Originally posted on Film Inquiry.
Recently released The Secret Life Of Pets 2 (2019) reunites us with Max (Patton Oswalt), Duke (Eric Stonestreet), and their owner Katie (Ellie Kemper). The original instalment of the franchise gained such success, as the sixth-highest earning film of 2016, that we are here given another enjoyable insight into the unseen adventures of a group of pets in Manhattan and beyond.
Escape to the Country
After Universal rightfully dropped Louis C.K. from the role of main character in 2017, Patton Oswalt was brought in as his replacement for the sequel to voice Max. The film follows him as he tries to cope with the new additions to his family in the shapes of Katie’s husband and their baby Liam. His extreme anxiety and nervous itching are cause for concern for his owners, and it’s not until Max is taken to a vet and given a cone around his neck, that he realises the stress he feels for Liam’s safety.

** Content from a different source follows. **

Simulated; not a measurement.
{"formula": "RbEuCr2O8", "space_group": "C2/m", "property": "effective masses", "method": {"name": "r²SCAN without spin–orbit coupling or phonons, as the bare bands' conductivity masses, averaged over each edge's carriers at 300 K", "program": "The DFT code and BoltzTraP2 26.3.1"}, "notes": ["A carrier's mass is the harmonic mean over directions.", "The distance to the next band is the least at one k-point, among the states within 0.1 eV of the edge.", "A density-of-states mass is that of one band with both spins which would hold as many carriers.", "Spin–orbit coupling on its heavy atoms can change the masses markedly.", "The moments are held in their order, which a real crystal may have lost at 300 K. Another order, even of nearly the same energy, can halve or double a heavy mass.", "Values are capped at 50 mₑ. A heavier mass is only rough, and the interpolation's noise can make it far too light.", "Coordinates of k are in the reciprocal axes of the conventional cell.", "The remaining notes are on the crystal's structure and ground state.", "r²SCAN puts Eu's filled 4f levels too high, which narrows the gap of a compound of divalent Eu or closes it, and its volume can be 5% too small. It also binds trivalent Eu too weakly, by about 0.6 eV for each Eu atom beyond its usual error, in our test against measurement.", "Beside the open 4f shell of trivalent Ce, Eu or Yb, the gap in r²SCAN usually opens at the 4f levels, and was 4 to 8 times too narrow in our tests on five oxides.", "r²SCAN can choose the wrong magnetic order, or give one to a crystal that really has none."], "caution": "Some of these results are doubtful; see the notes after them.", "structure": {"cell": {"a": 9.041, "b": 5.851, "c": 8.387, "beta": 93.74}, "sites": [["Rb", "2a", 0, 0, 0], ["Eu", "2c", 0, 0, 0.5], ["Cr", "4i", 0.3811, 0, 0.7186], ["O", "4i", 0.2487, 0, 0.5747], ["O", "4i", 0.3146, 0, 0.8905], ["O", "8j", 0.0165, 0.2671, 0.2995]], "relaxed_in": "r²SCAN", "starting_structure": "a guess, made by putting other elements into another crystal's structure, and relaxing or resizing it with learned potentials"}, "values": {"electron_mass_mₑ": 22, "electron_masses_by_direction_mₑ": {"along a": 10, "along b": 25, "normal to the ab plane": "over 50"}, "electron_density_of_states_mass_mₑ": 9.8, "effective_density_of_conduction_states_at_300_K_per_cm3": 7.7e+20, "conduction_bottom_at": "zone-boundary point k = (0, 0, 0.5)", "distance_to_the_next_conduction_band_of_its_spin_eV": 1.96, "distance_to_the_conduction_bottom_of_the_other_spin_eV": 2.04, "hole_mass_mₑ": 11, "hole_masses_by_direction_mₑ": {"along a": 4.8, "along b": 16, "normal to the ab plane": "over 50"}, "hole_density_of_states_mass_mₑ": 6.8, "effective_density_of_valence_states_at_300_K_per_cm3": 4.4e+20, "valence_top_at": "zone-boundary point k = (1, 0, 0)", "distance_to_the_next_valence_band_of_its_spin_eV": 0.01, "distance_to_the_valence_top_of_the_other_spin_eV": 0.42}, "ground_state": {"method": "r²SCAN", "program": "dft", "energy_above_hull_meV_per_atom": 0, "magnetic_order": "ferromagnetic", "kind_of_order_is_decided_in_this_method": false}, "notes_on_the_results": {"notes": ["Electrons, whose edge lies at the zone-boundary point k = (0, 0, 0.5): 10.2 mₑ along a, 24.9 along b and 710 normal to the ab plane, with a harmonic mean of 21.5. Their density-of-states mass, that of one band with both spins which would hold as many carriers as all their valleys do, is 9.78 mₑ. At the edge's own wavevector, the next band of its spin lies 2.01 eV higher. Among the states within 0.1 eV of the edge, that vertical distance falls to about 1.96 eV. The other spin's edge lies about 2.04 eV higher.", "Holes, whose edge lies at the zone-boundary point k = (1, 0, 0): 4.80 mₑ along a, 15.9 along b and 210 normal to the ab plane, with a harmonic mean of 10.9. Their density-of-states mass, that of one band with both spins which would hold as many carriers as all their valleys do, is 6.75 mₑ. At the edge's own wavevector, the next band of its spin lies 0.18 eV lower. Among the states within 0.1 eV of the edge, that vertical distance falls to about 0.01 eV. The other spin's edge lies about 0.42 eV lower.", "HSE06 puts the conduction bottom near k = (0, 0.33, 0), so the electrons' masses may differ from these.", "HSE06 puts the valence top at zone-boundary point k = (0, 0, 0.5), so the holes' masses may differ from these.", "The gap of these bands, 0.68 eV, is well under HSE06's, 3.35, so their edges may be other states than the real ones, or have other shapes.", "The remaining notes are on the crystal's structure and ground state.", "Its Eu has a moment of about 6 μB, which marks it as trivalent, or nearly so. The real trivalent ion has no moment in its ground state, since its orbital moment, which is left out here, cancels its spin. r²SCAN also puts its one empty majority-spin 4f level at or just above the Fermi level, which closes any real gap or makes it far too narrow.", "The magnetic order is undecided, since the lowest states are too close to rank with confidence."], "on_the_method": {"known_error": "We have no test on magnets or on bands as narrow as its electrons' and holes', whose masses depend strongly on the functional, and whose real carriers often hop as small polarons."}}, "run_times": {"this_property": ["r²SCAN single point with band energies, 5 runs (12 atoms, 196 k-points, spin-polarised): from 17 s (bands at 320 k-points) to 23 s (bands at 28 k-points) on 16 vCPUs, summing to 97 s.", "BoltzTraP2, band interpolation and Boltzmann transport (12 atoms, 8 bands, 365 irreducible k-points): 6 s on 4 vCPUs (AMD EPYC).", "Together these used 26 vCPU-minutes."]}}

As Max struggles to adjust to the new family dynamics, they take a trip to the countryside where they meet a Welsh Sheepdog named Rooster (Harrison Ford), who mentors Max and helps him overcome his anxiety. They look out for the farm’s sheep, go on a rescue mission, and Rooster coaches his trainee in ways to overcome his fears and anxiety, giving him a newfound self-confidence in time to return to the bustling and dangerous city. This smaller story arc, where Max learns more about himself and the world around him, opens up the film for its younger audiences who will also be starting to learn how to overcome their own fears while navigating the world around them.
Pets and the City
Meanwhile, back at their building in New York, Snowball (Kevin Hart) takes on the identity of superhero “Captain Snowball” and aims to help rescue a tiger from captivity, and Gidget (Jenny Slate) the Pomeranian, impersonates a cat with the help of feline friend Chloe (Lake Bell). She accidentally loses Max’s favourite toy in an apartment filled with cats and so takes on the new identity for a rescue mission. Unwittingly she becomes the cats’ new leader, and while Gidget has become a wolf in sheep’s clothing among the cats, the irony is that her other half Max is literally herding sheep with his new pal Rooster back on the farm.

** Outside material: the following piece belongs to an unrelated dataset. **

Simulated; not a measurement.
{"formula": "CuGa2O(SeO3)3", "space_group": "Pmna", "property": "orbital make-up of the electronic states", "method": {"name": "r²SCAN+U (U = 3 eV on Cu), with Löwdin's projections of the states", "program": "our DFT code", "known_error": "In our tests on eleven compounds of Cr to Ni, VASP's U, which acts on other orbitals than our DFT code's, gave the d states 1 to 9 points more of the valence edge, in one made the lowest empty state another band's, and moved the d states' centre up by up to 0.4 eV and the anion's p down by up to 0.6 in the five where those were compared, while another choice of orbitals often changes a share by 10 to 60% of itself."}, "notes": ["Our DFT code projects the states on free atoms' orbitals, made orthogonal by Löwdin's method, and our own script averages over energy, so counts and shares are approximate.", "A shell's centre is the mean energy of the middle 80% of its filled states, over all its element's atoms, and its marks are the means around their 10% and 90% points. Its count includes its share of the bonds, so a formally empty shell has one too.", "What a shell has below the lowest energy that is counted, as in the 2s bands of N, O and F, is left out, so its count can be short.", "Energies are from the valence-band top, and states are counted down to −12 eV, or −17 for Ga 4s. A shell may have gaps between its marks, so its centre is a mean and needn't be a level. Weight in a distant band can pull a mark far out, and the centre too.", "The U lowers the filled states of the shell that it acts on and raises the empty ones, so these figures depend on its size.", "The shares of the highest filled and the lowest empty state are means over any states that are degenerate with them. Those within 0.3 eV can differ, since a flatter band nearby can outweigh that state.", "The rest of the states lies in shells that aren't named, such as most elements' outer s, or in no orbital, as between the atoms. Most metals' empty p shells aren't projected on, so their neighbours' counts and shares take in part of that weight.", "These states are calculated without spin–orbit coupling, which would split Se 4p.", "The remaining notes are on the crystal's structure and ground state.", "In our tests on ten oxides and oxychlorides of divalent Cu, the gap in r²SCAN with a U missed measured ones by 0.4 eV on average, and was from 1.0 too narrow to 0.4 too wide.", "r²SCAN+U can choose the wrong magnetic order, or give one to a crystal that really has none."], "caution": "The crystal's structure or ground state is in some doubt; see the notes after the results.", "structure": {"cell": {"a": 6.598, "b": 9.749, "c": 13.109}, "sites": [["Cu", "4g", 0.25, 0.1677, 0.25], ["Ga", "4g", 0.25, 0.7215, 0.25], ["Ga", "4h", 0, 0.4935, 0.624], ["Se", "4h", 0, 0.0513, 0.8793], ["Se", "4h", 0, 0.1955, 0.4687], ["Se", "4h", 0, 0.4233, 0.1324], ["O", "4h", 0, 0.0482, 0.2294], ["O", "4h", 0, 0.3685, 0.2585], ["O", "4h", 0, 0.3337, 0.7034], ["O", "4h", 0, 0.3757, 0.4846], ["O", "8i", 0.1979, 0.4639, 0.8682], ["O", "8i", 0.2014, 0.1558, 0.8589], ["O", "8i", 0.2076, 0.1777, 0.394]], "relaxed_in": "r²SCAN+U (U = 3 eV on Cu)", "starting_structure": "a measured one from the Crystallography Open Database"}, "values": {"filled_shells": {"Cu 3d": {"electrons_per_atom": 9.2, "centre_eV": -3.33, "lower_mark_eV": -5.3, "upper_mark_eV": -1.2}, "Ga 4s": {"electrons_per_atom": 0.5, "centre_eV": -6.35, "lower_mark_eV": -9.7, "upper_mark_eV": -3.2}, "Ga 4p": {"electrons_per_atom": 0.8, "centre_eV": -4.35, "lower_mark_eV": -8.1, "upper_mark_eV": -1.8}, "Se 4p": {"electrons_per_atom": 2.1, "centre_eV": -4.86, "lower_mark_eV": -6.9, "upper_mark_eV": -1.4}, "O 2p": {"electrons_per_atom": 4.9, "centre_eV": -2.94, "lower_mark_eV": -6.7, "upper_mark_eV": -0.8}}, "shares_within_0.3_eV_of_the_valence_band_top_percent": {"O 2p": 68, "Cu 3d": 12, "Se 4p": 9, "Ga 4p": 1, "the rest": 10}, "shares_within_0.3_eV_of_the_conduction_band_bottom_percent": {"Cu 3d": 67, "O 2p": 21, "Se 4p": 4, "the rest": 7}, "shares_of_the_highest_filled_state_percent": {"O 2p": 63, "Cu 3d": 35, "Se 4p": 1, "the rest": 2}, "shares_of_the_lowest_empty_state_percent": {"Cu 3d": 70, "O 2p": 19, "Se 4p": 5, "the rest": 6}}, "ground_state": {"method": "r²SCAN+U", "program": "our DFT code", "energy_above_hull_meV_per_atom": 10, "magnetic_order": "antiferromagnetic", "kind_of_order_is_decided_in_this_method": false}, "notes_on_the_results": {"notes": ["The remaining notes are on the crystal's structure and ground state.", "The crystal's relaxation moved far from the starting structure.", "The magnetic order is undecided, since the lowest states are too close to rank with confidence.", "The gap depends on the order: in r²SCAN+U and on the same k-points, another state, with a net moment of 1.0 μB per formula unit, has a gap that is 0.06 eV narrower.", "The electrons with a U may settle in several states, and this is the lowest that a search found in this cell."]}, "run_times": {"this_property": ["Our DFT code, r²SCAN+U single point with density of states (64 atoms, 36 k-points, 270-point k-mesh for the density of states, spin-polarised): 18 min on 16 vCPUs (AMD EPYC)."]}}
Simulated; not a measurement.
{"formula": "SrIrPtAl5", "space_group": "Imm2", "property": "relaxed structure and formation energy", "method": {"name": "r²SCAN", "program": "dft", "known_error": "On alloys and other crystals with few anions or none in our tests, it missed measured formation enthalpies by 0.05 eV per atom and volumes by 1.5% on average. Its competing phases and elements may have used any of our builds. Put on one zero, their energies agreed within 0.13 meV per atom in nine of ten, but about one magnetic run in fifty ended in another state."}, "notes": ["A learned potential took the relaxation's first steps, and DFT finished it. No distortion of lower symmetry was looked for, except any that an order of spins or orbitals brings, so the crystal may be unstable against one.", "The values with spin–orbit coupling rest on a further run, with no atom moved. All the others leave it out.", "The hull is built from a list of measured and predicted phases of these elements, in the same method. Most of those were relaxed by a learned potential and then loosely by DFT, which in a few left the potential's cell as it was.", "In our tests the cohesive energies of 22 transition metals missed by 0.4 eV per atom on average, and a compound carries its elements' errors in proportion.", "The states at the Fermi level are averaged over about 0.1 eV.", "A label such as Al1 counts that element's sites, in the structure's order.", "The formation energy is relative to fcc Sr (ferromagnetic in r²SCAN, unlike the real metal; the moments lower that metal by about 8 meV per Sr atom), fcc Ir, fcc Pt and fcc Al.", "Our list of phases has no other structure of this formula, so none was compared."], "values": {"formation_energy_eV_per_atom": -0.811, "energy_above_hull_meV_per_atom": 32, "cohesive_energy_eV_per_atom": 4.88, "band_gap_eV": 0.0, "states_at_fermi_level_per_eV_per_atom": 0.39, "unenhanced_sommerfeld_coefficient_mJ_per_K2_per_mol_of_atoms": 0.92, "density_g_per_cm3": 6.66, "volume_Å3_per_atom": 19.01, "magnetic_order": "none", "formation_energy_with_spin_orbit_eV_per_atom": -0.805, "band_gap_with_spin_orbit_eV": 0.0, "states_at_fermi_level_with_spin_orbit_per_eV_per_atom": 0.39, "dimensions_of_bonding": 3, "is_polar": true, "nearest_neighbours_Å": {"Ir–Al": 2.36, "Pt–Al": 2.38, "Sr–Pt": 3.36}, "neighbours": {"Sr": "2 Pt at 3.36 Å, 2 Ir at 3.40 Å, 14 Al at 3.46 to 3.70 Å and 2 Sr at 4.11 Å", "Ir": "7 Al (1 at 2.36, 2 at 2.50 and 4 at 2.57 Å) and 2 Sr at 3.40 Å", "Pt": "7 Al (1 at 2.38, 2 at 2.52 and 4 at 2.60 Å) and 2 Sr at 3.36 Å", "Al1": "1 Ir at 2.36 Å, 1 Pt at 2.38 Å (Ir–Al–Pt 180°), 8 Al (4 at 2.96 and 4 at 2.97 Å) and 2 Sr at 3.66 Å", "Al2": "1 Pt at 2.52 Å, 2 Ir at 2.57 Å, 6 Al at 2.73 to 3.27 Å and 3 Sr (2 at 3.49 and 1 at 3.68 Å)", "Al3": "1 Ir at 2.50 Å, 2 Pt at 2.60 Å, 6 Al at 2.82 to 3.27 Å and 3 Sr (2 at 3.46 and 1 at 3.70 Å)"}, "lowest_mixture_of_other_formulas": [{"formula": "Sr2Pt3Al8", "space_group": "P4_2/nmc", "share_of_atoms": 0.464, "formation_energy_eV_per_atom": -0.875, "structure_is_from": "OQMD"}, {"formula": "Sr2Ir3Al9", "space_group": "Cmcm", "share_of_atoms": 0.25, "formation_energy_eV_per_atom": -0.737, "structure_is_by_analogy": true}, {"formula": "IrAl2", "space_group": "Cmcm", "share_of_atoms": 0.214, "formation_energy_eV_per_atom": -0.881, "structure_is_by_analogy": true}, {"formula": "SrPtAl2", "space_group": "Cmcm", "share_of_atoms": 0.071, "formation_energy_eV_per_atom": -0.888, "structure_is_by_analogy": true}], "energy_above_that_mixture_meV_per_atom": 32}, "structure": {"cell": {"a": 4.109, "b": 7.325, "c": 10.104}, "sites": [["Sr", "2a", 0, 0, 0], ["Ir", "2b", 0, 0.5, 0.2317], ["Pt", "2b", 0, 0.5, 0.7628], ["Al", "2b", 0, 0.5, 0.9986], ["Al", "4d", 0, 0.1864, 0.6613], ["Al", "4d", 0, 0.1923, 0.3381]], "relaxed_in": "r²SCAN", "before_relaxation": {"source": "a calculated one from the Open Quantum Materials Database", "space_group": "Imm2", "cell": {"a": 4.093, "b": 7.381, "c": 10.181}, "sites": [["Sr", "2a", 0, 0, 0], ["Ir", "2b", 0, 0.5, 0.2323], ["Pt", "2b", 0, 0.5, 0.7614], ["Al", "2b", 0, 0.5, 0.9983], ["Al", "4d", 0, 0.1882, 0.658], ["Al", "4d", 0, 0.1937, 0.3417]]}}, "notes_on_the_results": {"notes": ["No moments survive from a start with parallel spins."]}, "run_times": {"relaxation_and_ground_state": ["The learned potential PET-MAD, first guess at the structure, which DFT may not use (8 atoms): 12 s on 4 vCPUs (AMD EPYC).", "r²SCAN single point, 4 runs (8 atoms): from 11 s (72 k-points, spin-polarised) to 21 s (576 k-points) on 4 vCPUs (AMD EPYC), summing to 61 s.", "r²SCAN relaxation (8 atoms, 288 k-points, 5 steps): 9 s on 16 vCPUs (AMD EPYC).", "r²SCAN single point with band energies (8 atoms, 288 k-points, bands at 244 k-points): 16 s on 16 vCPUs (AMD EPYC).", "r²SCAN single point with density of states (8 atoms, 135 k-points, 1,080-point k-mesh for the density of states): 23 s on 4 vCPUs (AMD EPYC).", "r²SCAN+SOC single point with density of states (8 atoms, 135 k-points, 1,080-point k-mesh for the density of states): 24 s on 16 vCPUs (AMD EPYC).", "Together these used 19 vCPU-minutes."]}}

When a circus owner named Sergei (Nick Kroll) threatens the tranquility of the pets’ lives, Max and the gang go on another rescue mission to save the day and the tiger, and Max uses the courage instilled in him by Rooster to thwart Sergei’s plans. In the end, the pets triumph over Sergei, and unbeknownst to their owners, the animals prevent the tiger from a life in the circus industry.

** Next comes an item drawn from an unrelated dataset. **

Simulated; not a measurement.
{"formula": "Rb2Ca2AsP", "space_group": "P4mm", "property": "orbital make-up of the electronic states", "method": {"name": "r²SCAN+rVV10, with Löwdin's projections of the states", "program": "our DFT code", "known_error": "In our tests on 61 crystals, our DFT code and VASP agreed within 0.05 eV on a centre and 1 point on a share nine times in ten, but another choice of orbitals often changes a share by 10 to 60% of itself, and typically moves a centre by 0.1 eV, or by 0.3 for an early metal's d and 0.7 for a metal's p."}, "notes": ["Our DFT code projects the states on free atoms' orbitals, made orthogonal by Löwdin's method, and our own script averages over energy, so counts and shares are approximate.", "A shell's centre is the mean energy of the middle 80% of its filled states, over all its element's atoms, and its marks are the means around their 10% and 90% points. Its count includes its share of the bonds, so a formally empty shell has one too.", "Energies are from the valence-band top, and states are counted down to −17 eV. A shell may have gaps between its marks, so its centre is a mean and needn't be a level. Weight in a distant band can pull a mark far out, and the centre too.", "The shares of the highest filled and the lowest empty state are means over any states that are degenerate with them. Those within 0.3 eV can differ, since a flatter band nearby can outweigh that state.", "The empty d shell of Ca is projected on for the shares, and not for the counts.", "The d shell of Ca is wide enough to take in part of the neighbours' states, so its weight in the filled states can be too high.", "These states are calculated without spin–orbit coupling, which would split Rb 4p.", "The remaining notes are on the crystal's structure and ground state.", "The gap in r²SCAN+rVV10 is typically 20 to 30% too narrow, by our tests."], "caution": "Some of these results are doubtful; see the notes after them.", "values": {"filled_shells": {"Rb 4p": {"electrons_per_atom": 6.0, "centre_eV": -11.6, "lower_mark_eV": -11.8, "upper_mark_eV": -11.5}, "As 4s": {"electrons_per_atom": 1.8, "centre_eV": -8.62, "lower_mark_eV": -8.7, "upper_mark_eV": -8.4}, "As 4p": {"electrons_per_atom": 4.9, "centre_eV": -0.48, "lower_mark_eV": -1.3, "upper_mark_eV": -0.1}, "P 3p": {"electrons_per_atom": 4.9, "centre_eV": -0.55, "lower_mark_eV": -1.3, "upper_mark_eV": -0.2}}, "shares_within_0.3_eV_of_the_valence_band_top_percent": {"As 4p": 49, "P 3p": 32, "Ca 3d": 15, "the rest": 5}, "shares_within_0.3_eV_of_the_conduction_band_bottom_percent": {"As 4s": 13, "Ca 3d": 3, "P 3p": 3, "As 4p": 2, "the rest": 79}, "shares_of_the_highest_filled_state_percent": {"As 4p": 94, "the rest": 6}, "shares_of_the_lowest_empty_state_percent": {"As 4s": 14, "P 3p": 1, "the rest": 83}}, "structure": {"cell": {"a": 5.067, "c": 7.796}, "sites": [["Rb", "1a", 0, 0, 0], ["Rb", "1b", 0.5, 0.5, 0.2514], ["Ca", "2c", 0.5, 0, 0.6313], ["As", "1a", 0, 0, 0.4397], ["P", "1b", 0.5, 0.5, 0.8087]], "relaxed_in": "r²SCAN+rVV10", "starting_structure": "a calculated one from the Open Quantum Materials Database"}, "ground_state": {"method": "r²SCAN+rVV10", "program": "our DFT code", "energy_above_hull_meV_per_atom": 1, "magnetic_order": "none"}, "notes_on_the_results": {"notes": ["The highest energy at which Rb 4p holds most of the states is −11.44 eV, and the next band begins 2.60 eV above that.", "The rest of the states lies in shells that aren't named, such as most elements' outer s, or in no orbital, as between the atoms. At the conduction-band bottom it is so large that the named shells are a poor description. Most metals' empty p shells aren't projected on, so their neighbours' counts and shares take in part of that weight."]}, "run_times": {"this_property": ["Our DFT code, r²SCAN+rVV10 single point with density of states, 2 runs (6 atoms, 100 k-points, 847-point k-mesh for the density of states): 9 to 13 s each on 16 vCPUs (AMD EPYC).", "Of these, the runs added for the analysis of the shells (methods run: r²SCAN+rVV10) used 2.4 vCPU-minutes.", "Of these, the runs added for the analysis of the band edges (methods run: r²SCAN+rVV10) used 3.5 vCPU-minutes.", "A calculation may also rest on runs that weren't added for it."]}}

Visually the 3-D computer animation is a fun and playful addition to children-orientated cinema. Directed by Chris Renaud, who also had central creative roles in Doctor Seuss’ The Lorax (2012), the Despicable Me trilogy (2010, 2013, 2017), and its 2015 spin-off film Minions, the animation in The Secret Life of Pets franchise continues in a similar vein to his previous works at Illumination Entertainment.
The Secret Life of Pets 2: Conclusion
While the film is action-packed and provides quite a few laughs in its 1 hour 26 minute runtime, it seems to cram in a multitude of storylines and characters, potentially rushing through the plot’s full comedic and more developed potential. However, since its primary target audiences are the youngest of cinema-goers, it is likely the filmmakers were more interested in creating fast-paced and entertaining content, with some inspiring moments through Max’s determination to overcome his anxiety and the animals defeating a circus ringmaster.
Continuing on from where the 2016 film left off, the sequel provides more entertaining insights into the lives of our fluffy companions, while paving the way for the possibility of a third installment in the franchise.